Mobile Experience of Online Product Customization

Creating responsive 3D configurators using modular design principles.

Role: Product Designer
Timeline: February 2024 - March 2024
Topics: Usability Testing, Redesign, Mobile

Overview

Online 3D product configurators are tools used to customize products like kitchens, garage cabinets, furniture, and jewelry. These products can have lots of customizable parts and rules for arranging them. The more complex the product, the harder it is to make an intuitive product configuration experience.

before

- Example of a configurator built for L'Atelier Paris

Intro

We received feedback from multiple clients that the configurators we built were too complex and hard to use. Everything was built on the assumption that configuring complex products would be easier on larger screens. However, many users were accessing these configurators on mobile. For instance, on L'Atelier's kitchen configurator, 60% of traffic came from mobile devices.

Challenge

Rethink the mobile experience of configurators, starting with the redesign of the L'Atelier kitchen configurator. The goal was to create a scalable solution that could be applied to other configurators.

Process

I started by analyzing the kitchen configurator and reviewing data from previous usability testing. I identified a few core issues:

⚡️ Main Issues

On mobile, usability testing showed the configurator was practically unusable due to overwhelming information, small clickable elements, and impractical interactions with the model.

before

- Image showing the cluttered UI on mobile

My goals for the redesign were to reduce the initial amount of information presented to users, improve the navigation and use scalable design patterns that adapt to larger and smaller screens. I also aimed to bring more focus to the product, in this case the kitchen range, by promoting direct interactions and manipulation of the model.

Solution

I proposed the following design. Together with the UX Researcher, we planned an unmoderated usability test to compare the new design with the version in production.

– The mobile redesign

What we learned

The new design outperformed the old one in almost every task except one: changing colors. We had anticipated this might be a challenge due to the model being hidden. These results confirmed our progress, and we planned further improvements.

resultsA

- Time it took to complete one of the tasks with the new design

resultsA

- Time it took to complete the same task with the old design

Further Improvements

We planned further improvements based on the research results.
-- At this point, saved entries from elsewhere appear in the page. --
Relaxed structures: Fm-3m Ir2P(100) on C2/c Ba2ZnO3(001)

4 cells of Ir2P(100) on 2 of Ba2ZnO3(001), with [001] along [100]; the film is strained by +4.9% and +2.4% in the plane and −1.0% along its normal. The learned potential PET-MAD placed the film on the substrate, for up to three pairs of terminations. DFT then relaxed up to 6 Å on each side of the interface, with the rest of the substrate held and the rest of the film rigid, and the same atoms of each slab alone.

The interface (24 Ba, 40 Ir, 36 O, 20 P and 12 Zn atoms), relaxed in r2SCAN+rVV10:
132
Lattice="5.8028 0 0 0 11.3282 0 0 0 44.8" pbc="T T F"
O 0.705 4.355 6.656
O 3.606 10.02 6.656
Ba 3.178 4.28 6.971
Ba 0.277 9.944 6.971
O 2.915 1.947 7.82
O 0.014 7.611 7.82
Zn 3.253 0.021 7.989
Ba 0.329 2.322 8.031
Zn 0.351 5.685 7.989
Ba 3.23 7.986 8.031
O 4.865 4.572 9.149
O 2.006 5.615 9.115
O 1.963 10.236 9.149
O 4.907 11.279 9.115
Zn 3.605 5.649 10.233
Zn 0.703 11.313 10.233
Ba 3.586 2.306 10.418
Ba 0.684 7.97 10.418
O 0.956 1.919 10.631
O 3.857 7.583 10.631
Ba 0.692 4.479 11.341
Ba 3.593 10.143 11.341
O 3.439 4.546 11.875
O 0.537 10.21 11.875
O 3.748 1.118 12.737
O 0.846 6.782 12.737
Ba 0.7 1.177 13.25
Ba 3.602 6.841 13.25
O 0.402 3.725 13.972
O 3.303 9.389 13.972
Ba 3.605 3.339 14.22
Ba 0.704 9.003 14.22
Zn 0.693 5.641 14.353
Zn 3.594 11.305 14.353
O 2.332 1.077 15.44
O 2.332 5.631 15.44
O 5.234 6.741 15.44
O 5.234 11.295 15.44
Zn 3.972 5.641 16.526
Zn 1.07 11.305 16.526
Ba 1.06 3.339 16.659
Ba 3.961 9.003 16.659
O 4.263 3.725 16.907
O 1.361 9.389 16.907
Ba 3.964 1.177 17.63
Ba 1.063 6.841 17.63
O 0.917 1.118 18.142
O 3.818 6.782 18.142
O 1.226 4.546 19.004
O 4.127 10.21 19.004
Ba 3.961 4.47 19.533
Ba 1.026 10.15 19.519
O 3.713 1.946 20.206
O 0.885 7.555 20.242
Ba 3.941 7.97 20.392
Ba 1.052 2.338 20.454
Zn 3.913 0.039 20.61
Zn 1.066 5.631 20.677
O 5.56 4.554 21.741
O 2.576 10.298 21.684
O 5.525 0.081 21.75
O 2.63 5.579 21.91
Zn 1.405 0.149 22.815
Zn 4.376 5.741 22.815
O 4.724 7.622 22.815
O 1.805 2.013 22.905
Ba 4.318 2.321 22.925
Ba 1.444 7.874 22.927
Ba 4.312 9.974 23.62
Ba 1.437 4.302 24.075
O 0.991 10.221 24.386
O 4.51 4.576 24.519
Ir 0.806 0.231 26.014
Ir 0.786 8.876 26.087
Ir 3.646 0.312 26.15
Ir 4.459 3.236 26.243
Ir 4.462 5.866 26.208
Ir 3.609 8.688 26.191
Ir 1.981 6.577 26.488
Ir 2.051 2.399 26.604
P 5.269 1.487 27.375
P 5.28 7.567 27.41
P 2.314 10.193 27.442
P 2.035 4.524 27.5
Ir 0.931 0.305 28.795
Ir 3.821 0.283 28.822
Ir 0.572 3.112 28.763
Ir 3.518 3.101 28.79
Ir 0.606 5.974 28.778
Ir 3.504 5.971 28.757
Ir 0.905 8.79 28.825
Ir 3.799 8.789 28.835
P 5.019 4.562 30.147
P 2.228 1.705 30.218
P 2.231 7.384 30.206
P 5.17 10.208 30.18
Ir 0.756 0.302 31.519
Ir 3.658 0.303 31.517
Ir 0.757 3.135 31.517
Ir 3.658 3.134 31.519
Ir 0.756 5.966 31.519
Ir 3.658 5.967 31.517
Ir 0.757 8.799 31.517
Ir 3.658 8.798 31.519
P 5.109 1.719 32.888
P 2.208 4.551 32.888
P 5.109 7.383 32.888
P 2.208 10.216 32.888
Ir 0.757 0.302 34.248
Ir 3.658 0.301 34.249
Ir 0.757 3.133 34.249
Ir 3.658 3.134 34.248
Ir 0.757 5.966 34.248
Ir 3.658 5.965 34.249
Ir 0.757 8.797 34.249
Ir 3.658 8.798 34.248
P 2.209 1.72 35.585
P 5.11 4.552 35.585
P 2.209 7.384 35.585
P 5.11 10.216 35.585
Ir 0.76 0.303 36.986
Ir 3.663 0.303 36.986
Ir 0.761 3.135 36.986
Ir 3.662 3.135 36.986
Ir 0.76 5.967 36.986
Ir 3.663 5.968 36.986
Ir 0.761 8.8 36.986
Ir 3.662 8.799 36.986
P 5.112 1.719 38.147
P 2.211 4.551 38.147
P 5.112 7.383 38.147
P 2.211 10.215 38.147

The strained slab of Fm-3m Ir2P(100) alone (40 Ir and 20 P atoms), relaxed in r2SCAN+rVV10:
60
Lattice="5.8028 0 0 0 11.3282 0 0 0 25.6" pbc="T T F"
Ir 0.703 1.059 6.749
Ir 3.788 1.19 6.782
Ir 3.727 9.64 6.842
Ir 0.784 9.642 6.86
Ir 5.386 3.533 7.042
Ir 2.199 3.238 7.12
Ir 4.635 5.942 7.21
Ir 2.276 7.546 7.549
P 2.403 5.336 7.695
P 5.181 8.078 7.717
P 2.285 11.087 7.737
P 5.13 1.803 8.485
Ir 0.705 6.005 9.357
Ir 0.81 8.821 9.448
Ir 3.699 8.849 9.437
Ir 0.786 0.338 9.49
Ir 3.663 0.361 9.505
Ir 3.62 3.247 9.499
Ir 0.805 3.26 9.487
Ir 3.591 6.035 9.565
P 5.11 10.18 10.841
P 2.197 1.761 10.88
P 5.103 4.589 10.858
P 2.163 7.424 10.854
Ir 0.741 0.298 12.198
Ir 3.643 0.299 12.196
Ir 0.741 3.131 12.196
Ir 3.642 3.13 12.198
Ir 0.741 5.962 12.198
Ir 3.643 5.963 12.196
Ir 0.741 8.795 12.196
Ir 3.642 8.794 12.198
P 5.094 1.715 13.566
P 2.192 4.547 13.566
P 5.094 7.38 13.566
P 2.192 10.211 13.566
Ir 0.741 0.298 14.927
Ir 3.643 0.297 14.927
Ir 0.741 3.129 14.927
Ir 3.643 3.13 14.927
Ir 0.741 5.962 14.927
Ir 3.643 5.961 14.927
Ir 0.741 8.793 14.927
Ir 3.643 8.794 14.927
P 2.193 1.716 16.264
P 5.095 4.548 16.264
P 2.193 7.38 16.264
P 5.095 10.212 16.264
Ir 0.745 0.299 17.665
Ir 3.647 0.299 17.664
Ir 0.746 3.132 17.664
Ir 3.646 3.131 17.665
Ir 0.745 5.963 17.665
Ir 3.647 5.964 17.664
Ir 0.746 8.796 17.664
Ir 3.646 8.795 17.665
P 5.097 1.715 18.825
P 2.195 4.547 18.825
P 5.097 7.379 18.825
P 2.195 10.211 18.825

The interface (24 Ba, 40 Ir, 36 O, 20 P and 12 Zn atoms), relaxed in r2SCAN+rVV10:
132
Lattice="5.8028 0 0 0 11.3282 0 0 0 44.8" pbc="T T F"
O 0.705 4.355 6.52
O 3.606 10.02 6.52
Ba 3.178 4.28 6.835
Ba 0.277 9.944 6.835
O 2.915 1.947 7.684
O 0.014 7.611 7.684
Zn 3.253 0.021 7.853
Ba 0.329 2.322 7.895
Zn 0.351 5.685 7.853
Ba 3.23 7.986 7.895
O 4.865 4.572 9.013
O 2.006 5.615 8.979
O 1.963 10.236 9.013
O 4.907 11.279 8.979
Zn 3.605 5.649 10.098
Zn 0.703 11.313 10.098
Ba 3.586 2.306 10.283
Ba 0.684 7.97 10.283
O 0.956 1.919 10.495
O 3.857 7.583 10.495
Ba 0.692 4.479 11.204
Ba 3.593 10.143 11.204
O 3.439 4.546 11.739
O 0.537 10.21 11.739
O 3.748 1.118 12.601
O 0.846 6.782 12.601
Ba 0.7 1.177 13.114
Ba 3.602 6.841 13.114
O 0.402 3.725 13.836
O 3.303 9.389 13.836
Ba 3.605 3.339 14.084
Ba 0.704 9.003 14.084
Zn 0.693 5.641 14.217
Zn 3.594 11.305 14.217
O 2.332 1.077 15.304
O 2.332 5.631 15.304
O 5.234 6.741 15.304
O 5.234 11.295 15.304
Zn 3.972 5.641 16.391
Zn 1.07 11.305 16.391
Ba 1.06 3.339 16.523
Ba 3.961 9.003 16.523
O 4.263 3.725 16.771
O 1.361 9.389 16.771
Ba 3.964 1.177 17.494
Ba 1.063 6.841 17.494
O 0.917 1.118 18.006
O 3.818 6.782 18.006
O 1.226 4.546 18.868
O 4.127 10.21 18.868
Ba 3.932 4.484 19.422
Ba 1.086 10.159 19.376
O 0.794 7.662 20.03
O 3.812 1.828 20.218
Ba 0.991 2.379 20.286
Ba 3.997 7.997 20.346
Zn 1.042 5.739 20.417
Zn 3.995 11.239 20.61
O 5.591 4.676 21.454
O 2.65 5.859 21.504
O 2.641 10.219 21.754
O 5.499 10.766 21.82
Zn 1.34 0.059 22.598
Ba 1.327 7.972 22.619
Zn 4.288 5.7 22.681
O 1.511 1.916 22.82
O 4.677 7.587 22.873
Ba 4.267 2.083 22.994
Ba 1.426 4.364 23.515
O 3.902 4.245 23.797
Ba 4.174 9.719 24.09
O 1.171 9.848 24.576
P 3.981 1.187 26.209
P 3.973 6.909 26.239
P 1.124 9.782 26.161
P 1.046 4.033 26.478
Ir 2.523 8.333 27.344
Ir 5.471 8.33 27.33
Ir 2.543 2.617 27.443
Ir 5.388 2.609 27.45
Ir 2.522 5.505 27.44
Ir 5.391 5.501 27.445
Ir 2.54 11.129 27.384
Ir 5.467 11.124 27.366
P 1.077 1.208 28.837
P 1.072 6.917 28.818
P 3.99 9.718 28.787
P 3.967 4.059 28.853
Ir 2.523 2.639 30.189
Ir 5.423 2.641 30.19
Ir 2.531 5.477 30.185
Ir 5.429 5.482 30.185
Ir 2.525 8.308 30.154
Ir 5.426 8.313 30.155
Ir 2.524 11.133 30.177
Ir 5.425 11.135 30.169
P 3.975 1.227 31.549
P 1.073 4.059 31.549
P 3.975 6.891 31.549
P 1.073 9.723 31.549
Ir 2.524 2.642 32.916
Ir 5.425 2.641 32.918
Ir 2.524 5.473 32.918
Ir 5.425 5.474 32.916
Ir 2.524 8.306 32.916
Ir 5.425 8.306 32.918
Ir 2.524 11.138 32.918
Ir 5.425 11.139 32.916
P 1.072 1.228 34.279
P 3.973 4.06 34.279
P 1.072 6.892 34.279
P 3.973 9.724 34.279
Ir 2.522 2.641 35.63
Ir 5.425 2.644 35.629
Ir 2.523 5.476 35.629
Ir 5.424 5.473 35.63
Ir 2.522 8.305 35.63
Ir 5.425 8.308 35.629
Ir 2.523 11.14 35.629
Ir 5.424 11.137 35.63
P 3.986 1.229 37.071
P 1.085 4.061 37.071
P 3.986 6.893 37.071
P 1.085 9.725 37.071
Ir 2.546 2.645 38.263
Ir 5.444 2.638 38.263
Ir 2.543 5.47 38.263
Ir 5.448 5.477 38.263
Ir 2.546 8.309 38.263
Ir 5.444 8.302 38.263
Ir 2.543 11.134 38.263
Ir 5.448 11.141 38.263

The strained slab of Fm-3m Ir2P(100) alone (40 Ir and 20 P atoms), relaxed in r2SCAN+rVV10:
60
Lattice="5.8028 0 0 0 11.3282 0 0 0 25.6" pbc="T T F"
P 3.968 1.228 6.815
P 1.066 4.06 6.815
P 3.968 6.892 6.815
P 1.066 9.724 6.815
Ir 2.517 2.644 7.939
Ir 5.418 2.644 7.939
Ir 2.517 5.476 7.939
Ir 5.418 5.476 7.939
Ir 2.517 8.308 7.939
Ir 5.418 8.308 7.939
Ir 2.517 11.14 7.939
Ir 5.419 11.14 7.939
P 1.066 1.23 9.353
P 3.967 4.062 9.353
P 1.066 6.894 9.353
P 3.967 9.726 9.353
Ir 2.517 2.648 10.7
Ir 5.418 2.647 10.701
Ir 2.516 5.48 10.701
Ir 5.418 5.479 10.7
Ir 2.517 8.312 10.7
Ir 5.418 8.312 10.701
Ir 2.516 11.144 10.701
Ir 5.418 11.144 10.7
P 3.966 1.232 12.076
P 1.065 4.064 12.076
P 3.966 6.896 12.076
P 1.065 9.728 12.076
Ir 2.515 2.647 13.444
Ir 5.416 2.647 13.445
Ir 2.515 5.479 13.445
Ir 5.417 5.479 13.444
Ir 2.515 8.312 13.444
Ir 5.416 8.311 13.445
Ir 2.515 11.143 13.445
Ir 5.417 11.144 13.444
P 1.063 1.233 14.806
P 3.965 4.065 14.806
P 1.063 6.897 14.806
P 3.965 9.729 14.806
Ir 2.514 2.646 16.158
Ir 5.416 2.649 16.157
Ir 2.514 5.481 16.157
Ir 5.415 5.478 16.158
Ir 2.514 8.31 16.158
Ir 5.416 8.313 16.157
Ir 2.514 11.145 16.157
Ir 5.415 11.142 16.158
P 3.977 1.234 17.599
P 1.076 4.066 17.599
P 3.977 6.898 17.599
P 1.076 9.73 17.599
Ir 2.538 2.65 18.791
Ir 5.435 2.643 18.791
Ir 2.534 5.475 18.791
Ir 5.439 5.482 18.791
Ir 2.538 8.314 18.791
Ir 5.435 8.307 18.791
Ir 2.534 11.139 18.791
Ir 5.439 11.146 18.791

The main change was to make it possible to view the model while changing styling options such as color and style.

Learnings

By adopting a more modular approach and grouping available actions, we significantly simplified the experience and reduced cognitive load. Iterating on this approach led to a more efficient design, not only in terms of space usage but also usability. During unmoderated testing, the redesign reduced average time on task by 31%. Task completion only improved by 1%, but it was already pretty high at 83% completion rate on average.